The Onslaught of the Political
You may not like having enemies, but you certainly are someone else’s enemy.
The reactions of both governmental authorities and German media to the Islamist terror attacks of 2016 were revelatory. They revealed a reluctance to act on challenges by the Islamic State (IS)—whose involvement was flatly denied in some cases—in a genuinely political manner. Of course, this posture of weakness can not endure: the obligation to the political does not vanish due to us ignoring it.
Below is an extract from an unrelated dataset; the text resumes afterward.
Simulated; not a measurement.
{"formula": "AgF", "space_group": "Pm-3m", "property": "Seebeck coefficient against doping and temperature", "of": {"carriers": "holes"}, "method": {"name": "Boltzmann equation at a constant relaxation time, on r²SCAN's bands with spin–orbit coupling", "program": "The DFT code and BoltzTraP2 26.3.1", "known_error": "In our tests on six undoped semimetals at 300 K, it had the wrong sign in four, and missed the measured coefficients by 9 to 177 μV/K. In later tests with the DFT code on ScAs and WSi₂, whose bands overlap by over 1 eV, it had the right signs, and missed their small coefficients by up to 7 μV/K. Our only test on a doped crystal whose bands overlap by over 0.1 eV in r²SCAN was Cu₃SbSe₄, which is really a semiconductor, and there it missed measured coefficients by up to 340 μV/K."}, "notes": ["BoltzTraP2 interpolated the bands from 182 k-points that symmetry leaves distinct, and misses further points near the edges by about 1 meV.", "Each mass is that of one parabolic band with as many holes and the same conductivity or Seebeck coefficient. Those are of the holes alone, and count the undoped crystal's own among them.", "While one sign of carrier conducts, the coefficient depends on how the relaxation time changes with energy, and not on its length. The second set of values has scattering in proportion to the density of states, which in doped crystals missed measurements by more, nearly always falling short, and sometimes had the wrong sign. Among undoped semimetals it had the measured sign in CoSi, NbP, NbAs, TaAs and ScAs, but on r²SCAN's bands not in Fe₂VAl.", "Doping only moves the Fermi level in the static crystal's bands, which is crude at 10²¹ per cm³. Phonon drag and polarons are left out, and whether the crystal can be so doped or so heated isn't calculated.", "The remaining notes are on the crystal's structure and ground state.", "r²SCAN puts Cu's and Ag's filled d levels too high, so such a compound's gap is typically 1 to 2 eV too narrow, and can close."], "caution": "Some of these results are doubtful; see the notes after them.", "values": {"net_doping_per_cm3": [1e+18, 1e+19, 1e+20, 1e+21], "seebeck_coefficient_microvolt_per_K": {"300 K": [-22, -18, 29, 135], "600 K": [-33, -31, -2, 157], "900 K": [-39, -38, -21, 124]}, "seebeck_coefficient_with_scattering_by_density_of_states_microvolt_per_K": {"300 K": [-73, -77, -110, -183], "600 K": [-64, -66, -78, -147], "900 K": [-62, -63, -69, -114]}, "conductivity_over_relaxation_time_1e18_per_ohm_m_s": {"300 K": [4.7, 4.7, 4.4, 10], "600 K": [9.1, 9.0, 8.4, 12], "900 K": [15, 14, 14, 15]}, "undoped_seebeck_coefficient_microvolt_per_K": {"300 K": -23, "600 K": -34, "900 K": -39}, "undoped_seebeck_coefficient_with_scattering_by_density_of_states_microvolt_per_K": {"300 K": -73, "600 K": -64, "900 K": -62}, "undoped_conductivity_over_relaxation_time_1e18_per_ohm_m_s": {"300 K": 4.7, "600 K": 9.1, "900 K": 15}, "undoped_carriers_of_each_sign_per_cm3": {"300 K": 5.2e+19, "600 K": 1e+20, "900 K": 1.7e+20}, "fermi_level_below_the_valence_band_top_eV": {"300 K": [-0.04, -0.03, -0.01, 0.06], "600 K": [-0.11, -0.11, -0.08, 0.01], "900 K": [-0.2, -0.2, -0.17, -0.05]}, "conductivity_mass_in_electron_masses": {"300 K": [3.2, 3.2, 3.2, 3.2], "600 K": [3.3, 3.3, 3.3, 3.3], "900 K": [3.6, 3.6, 3.6, 3.6]}, "seebeck_mass_in_electron_masses": {"300 K": [6.9, 6.9, 7.0, 7.5], "600 K": [8.0, 8.0, 8.0, 8.2], "900 K": [8.5, 8.5, 8.5, 8.6]}, "highest_power_factor_over_relaxation_time_1e10_W_per_m_K2_s": {"300 K": 19, "600 K": 29, "900 K": 22}, "doping_at_that_power_factor_per_cm3": {"300 K": 1e+21, "600 K": 1e+21, "900 K": 1e+21}, "seebeck_coefficient_at_that_power_factor_microvolt_per_K": {"300 K": 135, "600 K": 157, "900 K": 124}, "overlap_of_these_bands_eV": 0.11}, "structure": {"cell": {"a": 2.976}, "sites": [["Ag", "1a", 0, 0, 0], ["F", "1b", 0.5, 0.5, 0.5]], "relaxed_in": "r²SCAN", "starting_structure": "a calculated one from the Materials Cloud three-dimensional crystals database, as copied in the data set Massive Atomic Diversity"}, "ground_state": {"method": "r²SCAN", "program": "dft", "energy_above_hull_meV_per_atom": 14, "magnetic_order": "none"}, "notes_on_the_results": {"notes": ["The undoped crystal's own electrons and holes change the coefficient by 10 μV/K or more up to 10²¹ per cm³ at 300 K, up to 10²¹ at 600 K and up to 10²¹ at 900 K, and the second set's often at heavier doping and lower temperature too. Those values, of which some even have their sign reversed, hang on the overlap, and on giving electrons and holes the same relaxation time. r²SCAN can close a real gap. HSE06 gives these bands a gap of 1.18 eV.", "The bands have an overlap of 0.11 eV, against a gap or overlap of under 0.05 eV without spin–orbit coupling. A narrow gap or an overlap can change much with the method, and these results with it.", "Within 0.3 eV of their top, the valence bands have maxima at R (one valley), at R (one valley, shared by 2 bands, 0.04 eV lower) and at X (3 valleys, 0.26 eV lower). Valleys with a barrier of under 15 meV between them count as one.", "If the real crystal has a gap, even HSE06 may leave it too narrow or closed, since the structure was relaxed without one, which can move the bonds that set it.", "The undoped values hang on the overlap, and the coefficient above all on the assumption that electrons and holes have the same relaxation time.", "The highest power factor is sought among the dopings of 10¹⁷ to 10²¹ per cm³ that give the coefficient the carriers' own sign, and leave the Fermi level within 0.5 eV of the overlap. At 300, 600 and 900 K it is still rising at one of those limits.", "The remaining notes are on the crystal's structure and ground state.", "The crystal lies 14 meV per atom above another structure of this formula, one from our own calculations in space group P6_3/mmc."]}, "run_times": {"this_property": ["r²SCAN+SOC single point with band energies, 3 runs (2 atoms, 2,048 k-points): from 6 s (bands at 26 k-points) to 8 s (bands at 60 k-points) on 4 vCPUs (AMD EPYC), summing to 21 s.", "BoltzTraP2, band interpolation and Boltzmann transport (2 atoms, 6 bands, 182 irreducible k-points): 11 s on 4 vCPUs (AMD EPYC).", "BoltzTraP2, band interpolation and search for valleys (2 atoms, 6 bands, 182 irreducible k-points): 8 s on 4 vCPUs (AMD EPYC).", "Together these used 2.7 vCPU-minutes."]}}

Thus, we see the state’s leading classes’ total misjudgment of the situation—the misunderstanding of our factual state of war with a political agent of a new kind that the “Western World” does not appear ready for.
Historical Perspectives
In fact, there has been a deep analysis of this problem for more than 30 years now. In time for the beginning downfall of the Eastern bloc, in the October 1989 issue of the U.S. Marine Corps Gazette there came out an article by the (civil) military theorist William Lind, co-authored with staff officers of the U.S. Army and USMC. Inspired by works of German military historian and Bundeswehr lieutenant-general Franz Uhle-Wettler (1927–2018) and considering technological leaps forward of that time, the authors posited that a soldier’s mission in peacetime was to prepare for the next war as best as he could—necessitating a thorough rethinking of both security policy and military affairs. The article developed a model of modern warfare as being divisible into overlapping “Generations of Warfare” (GW), starting with the Peace of Westphalia of 1648 that had established the state monopoly on war, thus transforming it from a diffuse feud between families or cities that was usually slugged out by mercenaries into a genuinely political instrument. The 1st Generation of Warfare (1GW) that was appropriate for this age was characterized by line infantry tactics, foot soldiers armed with inefficient muskets moving very orderly, yet slowly. This course of action required rigorous drills and distinct hierarchies, but was sometimes also ideologically motivated, especially throughout the columns of the French revolutionary army that put a citizen next to a citizen.